The State, Bakeries, and Pizzerias—and Religious Liberty

by

There’s an old Jewish joke that goes like this: A Jew finds himself stranded on a desert island for many years, until finally one day he is discovered. The rescuers observe that he has erected two structures which he’s labeled as synagogues. “Why two,” they ask, “when there’s only one of you?” “One is the synagogue I go to,” he explains, “the other is the one I’d never step foot into.”

Unlike Catholics, Jews can break up into as many denominations as their imaginations will allow. And each is presumably free to deny their ritual services to all others. Presumably.

There has been a to-do recently about Christian businesses refusing to cater the events of gay people, or who say they would refuse should the circumstances arise (though, curiously, no one is at all upset about the Muslim businesses that do and say the same). And now Jonah Goldberg and Aaron Goldstein have gotten themselves caught up in the debate on the narrower issue of whether a Rabbi refusing to marry an interfaith couple, is analogous to the florist, or pizzeria, or bakery, or chicken sandwich store, standing on their faith when asked to do something contrary to their conscience.

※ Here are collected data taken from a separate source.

Properties predicted by machine learning for possibly hypothetical materials (not simulated directly)

Task: estimate the ML-r²SCAN result for C12H7N3OS (Cc).
Answer: ε_inf 3.44

Q: What does ML-r²SCAN give for VNb4Ga3 (I4/mcm)?
A: The bulk modulus B_0 is 171 GPa.

Q: What does ML-DD-RSH-CAM give for Ga_{Bi} in BiGa3S4 (Cc) (remark: further charges may be stable)?
A: The trap level E_t − E_v (1+/0) is 1.36 eV.

Q: What does ML-r²SCAN give for the (10-10) silver gallium oxide surface (P63/mmc) (from the bulk band edges)?
A: The IP is 5.89 eV.

Q: What does ML-r²SCAN give for La5ScMg4 (P-6)?
A: The G is 18.1 GPa.

Q: What does ML-r²SCAN give for CaIn4Sn2 (P42/mnm)?
A: The G is 7.5 GPa.

Q: What does ML-HSE give for the (3 1 -3) NaBaNb2O5N surface (Cm) (from the bulk band edges)?
A: The IP is 6.21 eV.

Q: What does ML-HSE give for P_{i} in TbHP4O12 (P21/c) (remark: further charges may be stable; 4f levels left out)?
A: The trap level E_t − E_v (1+/0) is 4.47 eV.

Task: estimate the ML-HSE result for NaMn7I10Cl10 (I4/m).
Answer: predicted E_gap 0.00 eV

Q: What does ML-r2SCAN+rVV10 with HSE06 band edges give for P63/m Si3N4(10-10) on top of Pnma BaI2(100), lattice match 2?
A: The VBO (Si3N4 relative to BaI2) is -0.31 eV.

Task: estimate the ML-r2SCAN with HSE06's shift result for melt-quenched amorphous Lu23.4Ge16.7Al1.7O32.6N25.6 (remark: a learned potential made the glass; this method failed a lab check).
Answer: predicted Tauc-plot optical bandgap 3.48 eV

Q: What does ML-r²SCAN give for Ti4Mn3Pt (Pmmm)?
A: The formation enthalpy is -0.36 eV per atom.

Q: What does ML-HSE give for U2NbSbO11 (C2/m)?
A: The formation enthalpy is -2.62 eV per atom.

Task: estimate the ML-r2SCAN+rVV10 result for a neutral Te vacancy in Mn3SbTe3 (P63/m) (Te-rich).
Answer: defect formation enthalpy ΔH_f 2.31 eV

Task: estimate the ML model of a dielectric-dependent hybrid + spin-orbit coupling result for β-Al1.25In0.25Ga0.5O3/β-Al0.25Ga1.75O3 on β-Al1.5In0.5O3(001) (remark: this method failed a lab check).
Answer: VBO (β-Al1.25In0.25Ga0.5O3 relative to β-Al0.25Ga1.75O3) -0.23 eV

Q: What does ML-r²SCAN give for Na3PSe3 (P213)?
A: The r2SCAN high-frequency relative permittivity is 4.60.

At first blush, the rabbi analogy doesn’t seem to fit the other cases, for surely religion is different from commerce. But wait. In Britain it does fit. For in December 2009, the United Kingdom Supreme Court held that an Orthodox Jewish school did not have the right to give admission preference to those who were defined as Jewish under a 3500-year-old law. For 3500 years, the more conservative branches of Judaism have, in accordance with the Torah, defined as Jewish only those who were born to a Jewish mother or who had converted to Judaism in accordance with the traditional procedures acceptable to that branch. But an interfaith couple where the mother was Christian objected and the court ruled in their favor, thereby trashing faith and tradition. With a single stroke, the UK Supreme Court arrogated to itself the power to decide who is a Jew.

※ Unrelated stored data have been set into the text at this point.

# Output of a DFT surrogate for real and hypothetical materials (not simulated directly)

Q: What does ML-r2SCAN+rVV10 shifted to the HSE06 gap give for C₂₀H₂₀Cl₄AuN₁₄ [P1̄]?
A: The long-wavelength Δn is 0.40.

Task: estimate the ML-r2SCAN+rVV10 shifted to the HSE06 gap result for LaHfTiAlTeO₁₀ [Cm].
Answer: long-wavelength Δn 0.068

Task: estimate the ML-r2SCAN+rVV10 shifted to the HSE06 gap result for Cd₃(BO₃)₂ [P6].
Answer: long-wavelength Δn 0.046

Q: What does ML-r2SCAN+rVV10 shifted to the HSE06 gap give for ZnGeSbAs [Cc]?
A: The long-wavelength Δn is 0.196.

Q: What does ML-r2SCAN shifted to the HSE06 gap give for Ag₂TaNbO₆ [R3]?
A: The long-wavelength Δn is 0.042.

Q: What does ML-r2SCAN+rVV10 shifted to the HSE06 gap give for C9H16N2O6 [Cc]?
A: The long-wavelength Δn is 0.080.

Q: What does ML-r2SCAN shifted to the HSE06 gap give for MgZn₂S₄ [I4₁/amd]?
A: The long-wavelength Δn is 0.076.

Task: estimate the ML-r2SCAN+rVV10 shifted to the HSE06 gap result for CaTa2Te4Au6Se5 [Cmm2].
Answer: long-wavelength Δn 0.054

There is an underlying assumption at work here that everyone must conform to a single state-approved identity, that individual differences and preferences must not be tolerated. And with every decision that denies to an individual the right to stand with those whom he prefers, our toleration of diversity is eroded. Jews have a prayer that they recite each morning. It’s a prayer in praise of the diversity that God has created. We thank God for making us who we are and for making others who are different from us. And that’s why the joke about the Jew who built two synagogues is so enduring. It captures our desire to be able to define ourselves as we wish.